Some folks in congress are trying to get the FTC to create a "do not call"-style registry empowered to insert itself as a bottle-neck in any data broker activity by creating a database of hashed PII attributes which these companies would be required to query before data processing activities, or risk being charged with "unfair or deceptive business practices".
It is a simple, elegant solution that "only" relies on the federal government being able to fund and operate a service at web scale and not fuck up storing hashed identifiers… i am … pessimistic, cautiously pessimistic? in general i am pessimistic on Lina Khan's FTC being able to act on the goals she's laid out (in e.g. Lina Khan's 2021 published memo to her staff) even if it is ideologically quite in line with the sort of governance i am interested in seeing.
The summary on govtrack is … not so clear how it would work in practice but the bill lays out a set of system requirements which let us envision how this centralized "do not track" registry would function. This bill is interesting in that it puts the FTC in the position of being the bottle-neck for the entire Data Broker ecosystem by operating a service which would operate by, and is funded by an indirect tax on the data brokers by being required to "subscribe" to this sytem:
- Requiring all "data brokers" to register with the FTC and pay a fee to subscribe to
- A database of hashed personal identity attributes submitted by individuals
- A from for individuals to submit those attributes for inclusion, to be included for 2 years in the database
- Data brokers would be required to consult this database for all data ingestion and processing. That is to say, when they get a piece of [meta]data which contains a PII identifier they would hash the identifier in the same way that the FTC has, and query the database to see if there is a match.
- The FTC would not be storing the PII itself, nor would they be providing a copy of un-hashed identifiers to these brokers
- Data brokers would be required to subscribe to this database, self-report on its use, and failure to do so would open them up to FTC "unfair or deceptive business practice" enforcement.
The questions I end up with are simple: can the FTC operate a system like this at "web scale"? Is there appetite for enforcement action which would make this bill valuable? will it get out of the gridlocked legislature? How will post-hoc deletion of already collected/processed/etc data be curtailed in this system? can it be? it's easier to stop processing early than delete data which has already been processed…

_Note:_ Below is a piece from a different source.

Calculated properties

As measured, Ga5 Pd1 (I4/mcm) has a volume of 17.33 Å³/atom (diffraction). At the r²SCAN level, tetragonal Ga5 Pd1 [I4/mcm, #140] shows a volume of 17.1 Å³/atom.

California passed a DELETE Act
This bill would require the agency to establish, by January 1, 2026, an accessible deletion mechanism that, among other things, allows a consumer, through a single verifiable consumer request, to request that every data broker that maintains any personal information delete any personal information related to that consumer held by the data broker or associated service provider or contractor. The bill would specify requirements for this accessible deletion mechanism, and would, beginning August 1, 2026, require a data broker to access the mechanism at least once every 45 days and, among other things, process all deletion requests, except as specified. Beginning July August 1, 2026, after a consumer has submitted a deletion request and a data broker has deleted the consumer’s data pursuant to the bill’s provisions, the bill would require the data broker to delete all personal information of the consumer at least once every 45 days, as specified, and would prohibit the data broker from selling or sharing new personal information of the consumer, as specified. The bill would, beginning January 1, 2028, and every 3 years thereafter, require a data broker to undergo an audit by an independent third party to determine compliance with these provisions and would require the data broker to submit an audit report to the agency upon the agency’s written request, as specified. The bill would authorize the agency to charge a fee to data brokers for accessing the accessible deletion mechanism, as specified.
This bill would provide that a data broker that fails to comply with the requirements pertaining to the accessible deletion mechanism described above is liable for civil penalties, administrative fines, fees, and costs, as specified, and would raise the amount of the existing civil penalty provisions described above. The bill would require that moneys collected or received by the agency and the Department of Justice under these provisions be deposited in the Data Brokers’ Registry Fund, which the bill would require to be administered by the agency, instead of the Consumer Privacy Fund and would expand the specified uses of moneys in the Data Brokers’ Registry Fund to include the costs incurred by the state courts and the agency in connection with enforcing these provisions and the costs of establishing, maintaining, and providing access to the accessible deletion mechanism described above.
California passed a version of the Federal DELETE Act, and that could be fun. Data Rights Protocol overlaps abound.